Trump’s 15-Foot Gold Statue Has the Internet Saying it Looks Like a North Korean Dictator Statue

Credit: X
Credit: X

Donald Trump has a new 15-foot gold statue at his Miami golf resort, and the internet immediately made the same comparison: North Korea.

The statue, nicknamed “Don Colossus,” was installed at Trump National Doral Miami ahead of the PGA Tour’s Cadillac Championship. It shows Trump with one fist raised, echoing the gesture he made after surviving the July 2024 assassination attempt in Butler, Pennsylvania.

The 3.1-ton statue was created by artist Alan Cottrill and commissioned by a cryptocurrency group. A similar statue also appeared in mock-ups for Trump’s proposed presidential library in Miami.

Then side-by-side photos began spreading online, showing the Trump statue next to a huge monument of North Korean leader Kim Il Sung in Pyongyang. The raised-arm pose was enough to set off the comparisons.

Critics Said The Statue Looked Like A Dictator Monument

Former NBCUniversal executive Mike Sington posted the comparison on X, writing, “Trump’s Doral National golf course in Miami installs gold statue of Trump, which is remarkably similar to one of Dear Leader in North Korea.”

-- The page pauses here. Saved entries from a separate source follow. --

Computed values

| Compound | Symmetry | System | Method | Remark | Result |
|---|---|---|---|---|---|
| Rh₂Co₃ | I4/mmm, no. 139 | - | WC | - | electronic DOS in a window of about ±0.2 eV centered on the Fermi energy 1.302 states/eV per atom; spin polarization near the Fermi level -23.98 %; maximum local spin moment 1.784 μ_B |
| RuCo2Pt5Ni2 | P2/m | - | PBEsol+SOC | - | electronic DOS in a window of about ±0.2 eV centered on the Fermi energy 1.292 states/eV per atom; maximum local spin moment 1.792 μ_B; maximum on-site orbital magnetic moment (absolute value) 0.077 μ_B |
| LaRu₂FeO₆ | R3, no. 146 | - | OFR2 | - | electronic DOS in a window of about ±0.2 eV centered on the Fermi energy 0.967 states/eV per atom; spin polarization near the Fermi level 0.39 %; maximum local spin moment 3.723 μ_B |
| Sc₂AsSb | P4/mmm, no. 123 | - | TM | - | electronic DOS in a window of about ±0.2 eV centered on the Fermi energy 0.138 states/eV per atom; energy difference ΔE with respect to the P63/mmc phase 61.19 meV per atom |
| Sn₂Hg₃Se₂Te₃ | C2/m, no. 12 | - | revTPSS | - | electronic DOS in a window of about ±0.2 eV centered on the Fermi energy 0.313 states/eV per atom |
| HfTiMo₂Si₄ | Pmm2, no. 25 | 1.5 GPa | r2SCAN+rVV10 | - | electronic DOS in a window of about ±0.2 eV centered on the Fermi energy 0.415 states/eV per atom |
| CsKGa2Pb2 | P4mm | - | r2SCAN | doubtful: the k-mesh, or the interpolation on it, may be too coarse | electronic DOS in a window of about ±0.2 eV centered on the Fermi energy 0.216 states/eV per atom |
| NiCu₂Sn₄ | R3̄m, no. 166 | - | PBEsol | - | electronic DOS in a window of about ±0.2 eV centered on the Fermi energy 0.395 states/eV per atom |
| Zr₄SnC₂Se | P6̄m2, no. 187 | biaxially strained by -1.5% in the (0001) plane | LDA | - | electronic DOS in a window of about ±0.2 eV centered on the Fermi energy 0.343 states/eV per atom |
| PtPdZnGa | P4mm, no. 99 | - | r2SCAN+SOC | - | electronic DOS in a window of about ±0.2 eV centered on the Fermi energy 0.262 states/eV per atom; ⟨v_F⟩ 8.715 10⁵ m/s |
| TaMo7 | Immm | - | N12 | - | electronic DOS in a window of about ±0.2 eV centered on the Fermi energy 0.556 states/eV per atom |
| SrCrF₆ | R3̄m, no. 166 | - | r2SCAN | doubtful: the run may have ended in a false, metastable or unconverged electronic or spin state | electronic DOS in a window of about ±0.2 eV centered on the Fermi energy 0.596 states/eV per atom; spin polarization near the Fermi level 100 % |
| V₂NbIr₃ | P4/mmm, no. 123 | - | vdW-DF-C09 | - | electronic DOS in a window of about ±0.2 eV centered on the Fermi energy 1.006 states/eV per atom |
| ZrRuMnAl | F4̄3m, no. 216 | - | PBEsol | - | electronic DOS in a window of about ±0.2 eV centered on the Fermi energy 1.098 states/eV per atom; ⟨v_F⟩ 1.679 10⁵ m/s; spin polarization near the Fermi level -90.62 %; Hill shear modulus 80.45 GPa; E_Hill 209.2 GPa; elastic modulus C11 256.2 GPa |
| Mn2Co3Sn | P-3m1 | - | r2SCAN | - | electronic DOS in a window of about ±0.2 eV centered on the Fermi energy 0.514 states/eV per atom; spin polarization near the Fermi level 17.33 %; maximum local spin moment 3.309 μ_B |
| MoPt₂ | Immm, no. 71 | +2% (010) biaxial strain, out-of-plane dimension fixed | r2SCAN | - | electronic DOS in a window of about ±0.2 eV centered on the Fermi energy 0.621 states/eV per atom; ⟨v_F⟩ 5.226 10⁵ m/s; elastic strain energy 22.76 meV per atom; half-trace of the in-plane stress tensor (compression negative) 11.43 GPa |
| La2AuCdSi2 | P-6m2 | - | r2SCAN | - | electronic DOS in a window of about ±0.2 eV centered on the Fermi energy 0.736 states/eV per atom |
| La₂InGa | P4/mmm, no. 123 | - | LDA | - | electronic DOS in a window of about ±0.2 eV centered on the Fermi energy 0.630 states/eV per atom; ⟨v_F⟩ 3.223 10⁵ m/s |
| Zr2TiMoSi4 | Pm | - | PBEsol | - | electronic DOS in a window of about ±0.2 eV centered on the Fermi energy 0.578 states/eV per atom |
| Ti4SnSiC2 | P-6m2 | +1% uniaxial strain along [11-20], other dimensions held | LDA | - | electronic DOS in a window of about ±0.2 eV centered on the Fermi energy 0.418 states/eV per atom |
| Hf5TaVC3 | P3m1 | - | r2SCAN+SOC | - | electronic DOS in a window of about ±0.2 eV centered on the Fermi energy 0.401 states/eV per atom; maximum local spin moment 2.060 μ_B; maximum on-site orbital magnetic moment (absolute value) 0.048 μ_B |
| YNiGe2 | Cmcm | - | PBEsol | - | electronic DOS in a window of about ±0.2 eV centered on the Fermi energy 0.410 states/eV per atom |
| WTi₂Al₃ | Amm2, no. 38 | - | LDA | - | electronic DOS in a window of about ±0.2 eV centered on the Fermi energy 0.718 states/eV per atom |
| ZrMo₂ | Fd3̄m, no. 227 | constrained to the ZrCo₂ lattice | r2SCAN+rVV10 | - | electronic DOS in a window of about ±0.2 eV centered on the Fermi energy 0.564 states/eV per atom |
| BaNi₂Si | R3m, no. 160 | - | vdW-DF2 | - | electronic DOS in a window of about ±0.2 eV centered on the Fermi energy 0.867 states/eV per atom |
| CuNiO₂ | I4₁22, no. 98 | biaxially strained by +3% in the (100) plane | MS-B86bl | - | electronic DOS in a window of about ±0.2 eV centered on the Fermi energy 0.618 states/eV per atom |
| MgZrPd₂ | Cmmm, no. 65 | - | LDA | - | electronic DOS in a window of about ±0.2 eV centered on the Fermi energy 0.662 states/eV per atom |
| YCo | Cmcm, no. 63 | -3% uniaxial strain parallel to [100] | WC | - | electronic DOS in a window of about ±0.2 eV centered on the Fermi energy 0.883 states/eV per atom; ⟨v_F⟩ 1.708 10⁵ m/s; elastic strain energy 3.097 meV per atom; uniaxial normal stress (compression negative) -1.734 GPa |
| Ti5MoCu2 | I4/mmm | - | vdW-DF-C09 | - | electronic DOS in a window of about ±0.2 eV centered on the Fermi energy 1.348 states/eV per atom |
| AgCu₃ | C2/m, no. 12 | biaxially strained by +2.4% in the (001) plane | r2SCAN | - | electronic DOS in a window of about ±0.2 eV centered on the Fermi energy 0.294 states/eV per atom; ⟨v_F⟩ 10.42 10⁵ m/s; elastic strain energy 4.239 meV per atom; half-trace of the in-plane stress tensor (compression negative) 2.008 GPa |
| B31 rhodium germanide | - | shear strain of +2.25% between the [010] and [001] directions | r2SCAN | - | electronic DOS in a window of about ±0.2 eV centered on the Fermi energy 0.455 states/eV per atom; elastic strain energy 1.953 meV per atom; tangential stress 1.818 GPa |
| BeAu₂SiTe₄ | I4̄2m, no. 121 | - | AM05 | - | electronic DOS in a window of about ±0.2 eV centered on the Fermi energy 0.107 states/eV per atom |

Another user took the comparison even further, writing, “Crazy stuff! All he has left is to declare martial law, cancel elections, and declare himself dictator for life.”

Dr. Sam Youssef, a frequent Trump critic, also weighed in, saying Trump had achieved his “dream of becoming like North Korean leaders.”

The North Korea comparison hit harder because Trump has previously spoken warmly about Kim Jong Un, once saying the two “fell in love” after the North Korean dictator sent him “beautiful letters.”

Golfers Reacted To The Very Gold Statue

The statue arrived as Doral prepares for the Cadillac Championship, marking the PGA Tour’s return to Miami and Doral for the first time in a decade.

Golfers had some thoughts.

“It’s going to make me look smaller than I already am,” Rickie Fowler told ‘Golfweek’ when asked whether he would pose with the statue.

“What else would you expect?” he added.

Maverick McNealy said he had not decided whether he would take a selfie with it, though he described the statue as “very tall and very gold.”

That description may be the cleanest summary of the whole thing.

The Artist Reportedly Had A Crypto Dispute

Cottrill, the Ohio artist behind the bronze-and-gold statue, previously told ‘The Columbus Dispatch’ that he had been in a dispute with $PATRIOT, the cryptocurrency group that commissioned the work.

He was reportedly paid $300,000 for the bronze and $60,000 for gold leafing. The dispute allegedly began when the crypto group used the statue’s likeness to sell tokens.

Cottrill reportedly kept the statue in a secret location until he received full payment.

The White House has said it is not involved in the crypto project or the statue.

Still, the visual has already done its job. A giant gold Trump with a raised fist now sits at Doral, and the internet has decided it looks less like golf decor and more like something from a dictator’s plaza.